= Passage to read =
□ □ □

Donating to Food Pantries? Keep it Safe, says K-State Food Safety Specialist

Manhattan, Kan. — Donating food to food pantries and food banks is a way for neighbors to help neighbors, reduce food waste and help families that could use additional food, says Londa Nwadike, a food safety specialist who holds dual extension appointments with Kansas State University and the University of Missouri.

While donations are greatly appreciated at food pantries, Nwadike suggests NOT donating the following foods:

  • Food past its labeled ‘Best by’ date.
  • Spoiled, moldy foods.
  • Home canned or home-prepared foods.
  • Opened or re-packaged foods.
  • Damaged packages, dented cans.

“Always check with the food pantry or food bank before donating fresh fruits and vegetables and any food that requires refrigeration of frozen foods to check if they are able to safely handle those foods,” Nwadike said.

Being mindful of what you donate to food pantries is key. “We want to be sure to donate safe and healthful food to help the food pantries also avoid food waste and extra labor and ultimately to help those using the food pantries to stay healthy,” she said.

Donating safe food to pantries is very important. “Many of the people who consume food from food pantries are from groups that are more vulnerable to foodborne illness, (including) the young, old, pregnant and sick,” Nwadike said. “Many times, people don’t want to throw food away, so they donate it, but it is always important to ensure that when we are donating food, that we also think about it from a safety perspective.”

□ □ □

= What is required =
List every kind of food that Nwadike suggests not donating, as given in the bulleted part of the food pantry article.

□ □ □

Task: estimate the ML-DFT (r2SCAN) result for the crystalline Nb$_3$ZrN$_4$/HfSiO$_4$ interface, with 4.5 interfacial O atoms per nm² (remark: a learned potential made the glass).
Answer: unrelaxed work of separation 3.0 J/m2

Q: What does ML-DFT (r2SCAN) give for the TcSi$_3$/ZrO$_2$ interface (remark: a learned potential made the glass)?
A: The unrelaxed work of separation is 1.8 J/m2.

Estimates, from a fitted model

For each compound: ML-estimated lattice constant c [nm]; ML-estimated total thermal conductivity [W/(m K)]; ML-estimated ΔH_f [eV/atom]
xenotime-type ErAsO4, 0.645, 9.3, -2.72
Y0.6La0.4Mn6Sn6 (P6/mmm, no. 191), 0.939, 6.4, -0.23
Mg0.2Cd0.8 (R-3m, no. 166), 0.724, 67, -0.03
Cu0.11Re0.89 (P6_3/mmc, no. 194), 0.587, 45.8, -0.06
Hf4Si4Sm (P4_12_12, no. 92), 0.699, 13.6, -0.84
PdGaMn (P6_3/mmc, no. 194), 0.529, 18.4, -0.50
R-3m CsErO2, 1.945, 2.12, -3.01
La2Sr2GeO7 (P-42_1m, no. 113), 0.649, 1.64, -3.22
I41/amd NdFeO4, 0.789, 4.00, -2.36
CrK5I2O8F2 (P3, no. 143), 0.856, 0.83, -1.69
Nd2Pd2.35Mg0.65 (P4/mbm, no. 127), 0.512, 11.8, -0.80
P-421m Zn2Sm2GeO7, 0.533, 2.50, -2.74
LiBr0.5I0.5 (P6_3mc, no. 186), 0.910, 1.43, -1.58
K3As2Pt3 (R-3m, no. 166), 1.313, 5.2, -0.52
WNaF5 (I4_1/a, no. 88), 0.909, 1.94, -2.74
I4/mmm YAl3CoGe, 0.935, 13.6, -0.60
Li2Si4Ti3 (P4_12_12, no. 92), 0.666, 9.4, -0.58
CaBaSbS3F (P4/nmm, no. 129), 1.267, 0.88, -2.04
Ni2Zn (I4/mmm, no. 139), 0.802, 54, -0.18
Pt5MnGe (P4/mmm, no. 123), 0.688, 13.1, -0.40
R-3m RbBrCl2, 1.232, 0.56, -1.22
Nb4Ca3Ba2O15 (P-3m1, no. 164), 1.393, 1.32, -3.20
BaGe0.24Mn0.76O3 (R-3m, no. 166), 2.511, 1.74, -2.57
TlAlTe2 (R-3m, no. 166), 0.810, 0.59, -0.52
I4/mmm SrPd0.54B3.46, 0.880, 27.7, -0.44
P-62m ScCu0.9Ni0.1Ge, 0.4303, 4.51, -0.70
P6/mmm AlMn6Ge6, 0.738, 4.62, -0.18
P4/nmm HfGeS0.92Se0.08, 0.927, 18.5, -1.21
RuGa0.95Ni0.05O3 (R3c, no. 161), 1.266, 6.6, -1.58
Rh5MnSn2B2 (P4/mbm, no. 127), 0.4467, 13.7, -0.50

□ □ □

= Written solution =
- Food past its labeled ‘Best by’ date
- Spoiled, moldy foods
- Home canned or home-prepared foods
- Opened or re-packaged foods
- Damaged packages, dented cans